I would say a Senko type stickbait.  Fish it weightless on the top with a side to side spook action.  Dead stick with a slow wiggle threw the water column.  Weight it with a slow bottom Crawl.  Throw it in open water or the heaviest cover.  Endless ways to present the bait Texas rigged.

 

 

6 minutes ago, geo g said:

I would say a Senko type stickbait.  Fish it weightless on the top with a side to side spook action.  Dead stick with a slow wiggle threw the water column.  Weight it with a slow bottom Crawl.  Throw it in open water or the heaviest cover.  Endless ways to present the bait Texas rigged.

 

 

I agree, senkos have been working well for me. That wiggle they give off drives the bass crazy. 

Maannnn.... this is hard.  Why you guys have to be so black and white?! :)

Well, you've got the Texas Rig part right.  That's 80% of it in my opinion.  I don't leave home without a good craw, ribbon-tail worm, beaver, and creature bait to stick on it depending on how I'm fishing.

A zoom trick worm in cold water... Lizard during the spawn and a ribbon tail worm and baby brush hogfor flipping.

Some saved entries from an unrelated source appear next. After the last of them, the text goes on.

Relaxed structures: MgZn3O4

Biaxial strain was applied to MgZn3O4 in the (0001) plane. Positive strain is tensile. The atoms and the rest of the lattice relaxed, so that the only stress is the imposed one.

MgZn3O4 (P3m1), -1.2% biaxial strain in the (0001) plane, relaxed in PBEsol (VASP):
{"group": "P3m1", "cell": {"a": 3.212, "c": 20.984}, "sites": [["Mg", "1b", "1/3", "2/3", 0.2488], ["Mg", "1b", "1/3", "2/3", 0.9997], ["O", "1b", "1/3", "2/3", 0.0939], ["O", "1b", "1/3", "2/3", 0.343], ["O", "1b", "1/3", "2/3", 0.5946], ["O", "1b", "1/3", "2/3", 0.8454], ["O", "1c", "2/3", "1/3", 0.2199], ["O", "1c", "2/3", "1/3", 0.4692], ["O", "1c", "2/3", "1/3", 0.72], ["O", "1c", "2/3", "1/3", 0.9707], ["Zn", "1b", "1/3", "2/3", 0.5004], ["Zn", "1b", "1/3", "2/3", 0.7512], ["Zn", "1c", "2/3", "1/3", 0.1261], ["Zn", "1c", "2/3", "1/3", 0.375], ["Zn", "1c", "2/3", "1/3", 0.6258], ["Zn", "1c", "2/3", "1/3", 0.8768]]}

MgZn3O4 (P3m1), -2.4% biaxial strain in the (0001) plane, relaxed in PBEsol (VASP):
{"group": "P3m1", "cell": {"a": 3.173, "c": 21.229}, "sites": [["Mg", "1b", "1/3", "2/3", 0.0003], ["Mg", "1b", "1/3", "2/3", 0.2494], ["O", "1b", "1/3", "2/3", 0.0931], ["O", "1b", "1/3", "2/3", 0.3422], ["O", "1b", "1/3", "2/3", 0.5938], ["O", "1b", "1/3", "2/3", 0.8447], ["O", "1c", "2/3", "1/3", 0.2192], ["O", "1c", "2/3", "1/3", 0.4684], ["O", "1c", "2/3", "1/3", 0.7193], ["O", "1c", "2/3", "1/3", 0.9701], ["Zn", "1b", "1/3", "2/3", 0.5012], ["Zn", "1b", "1/3", "2/3", 0.752], ["Zn", "1c", "2/3", "1/3", 0.1268], ["Zn", "1c", "2/3", "1/3", 0.3758], ["Zn", "1c", "2/3", "1/3", 0.6266], ["Zn", "1c", "2/3", "1/3", 0.8776]]}

MgZn3O4 (P3m1), -3.6% biaxial strain in the (0001) plane, relaxed in PBEsol (VASP):
{"group": "P3m1", "cell": {"a": 3.134, "c": 21.462}, "sites": [["Mg", "1b", "1/3", "2/3", 0.001], ["Mg", "1b", "1/3", "2/3", 0.25], ["O", "1b", "1/3", "2/3", 0.0924], ["O", "1b", "1/3", "2/3", 0.3414], ["O", "1b", "1/3", "2/3", 0.593], ["O", "1b", "1/3", "2/3", 0.844], ["O", "1c", "2/3", "1/3", 0.2186], ["O", "1c", "2/3", "1/3", 0.4676], ["O", "1c", "2/3", "1/3", 0.7185], ["O", "1c", "2/3", "1/3", 0.9695], ["Zn", "1b", "1/3", "2/3", 0.5019], ["Zn", "1b", "1/3", "2/3", 0.7528], ["Zn", "1c", "2/3", "1/3", 0.1276], ["Zn", "1c", "2/3", "1/3", 0.3765], ["Zn", "1c", "2/3", "1/3", 0.6273], ["Zn", "1c", "2/3", "1/3", 0.8785]]}

MgZn3O4 (P3m1), -3.6% biaxial strain in the (0001) plane, other dimensions held, relaxed in PBEsol (VASP):
{"group": "P3m1", "cell": {"a": 3.134, "c": 20.726}, "sites": [["Mg", "1b", "1/3", "2/3", 0.0003], ["Mg", "1b", "1/3", "2/3", 0.249], ["O", "1b", "1/3", "2/3", 0.0934], ["O", "1b", "1/3", "2/3", 0.3421], ["O", "1b", "1/3", "2/3", 0.594], ["O", "1b", "1/3", "2/3", 0.8452], ["O", "1c", "2/3", "1/3", 0.2196], ["O", "1c", "2/3", "1/3", 0.4684], ["O", "1c", "2/3", "1/3", 0.7196], ["O", "1c", "2/3", "1/3", 0.9708], ["Zn", "1b", "1/3", "2/3", 0.5007], ["Zn", "1b", "1/3", "2/3", 0.7519], ["Zn", "1c", "2/3", "1/3", 0.1266], ["Zn", "1c", "2/3", "1/3", 0.3751], ["Zn", "1c", "2/3", "1/3", 0.6263], ["Zn", "1c", "2/3", "1/3", 0.8777]]}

Ragetail craws, roboworms, or z-man craws seem to work the best for me in Michigan. Everything has its time and place, its best to just experiment and get comfortable with one type of bait like worms or craws and branch out from there.

  • Super User

  Just use anything . If its soft plastic and can be T-rigged it will  catch a lot of bass .For decades  A six inch plastic worm has been and always will  be one of the top fish catchers . I like Jelly worms but they are hard to find anymore . Zoom trick worms are everywhere .

 

One day last year , I forgot my soft plastics . digging through my tackle I found a bag of black Gizits . I t-rigged them and didnt miss a beat .

  • Super User

Whatever plastic body you personally think looks good on a texas rig, that's the best one. The reason doesn't matter.

I fish illinois, wisconsin, indy. I use biospawn pro and plasma tail depending on what the fish tell me they want. I also use Yamamoto senkos. The killer colors I've found for my area in particular is junebug, motor oil, peanut butter and jelly, and black with blue or red flakes. With that said I also use JJs magic when I'm texas rigging worms, either in clear or chatruese. I can't prove scientifically it works, but if you out us in the same boat I can show you. In this area I almost always peg my weights as well. Small conture chanfes, brush, or rock piles seem to make a huge difference between which docks do and do not have feeding fish. If I'm texas rigging one of our many rivers I use rage craws, menace grubs, or biospawn crawsm

The best bait is the one you have confidence in. I fish in a club in illinois, and some of our best anglers flip tubes a lot. I try tube and always struggle. I stick to my confidence baits.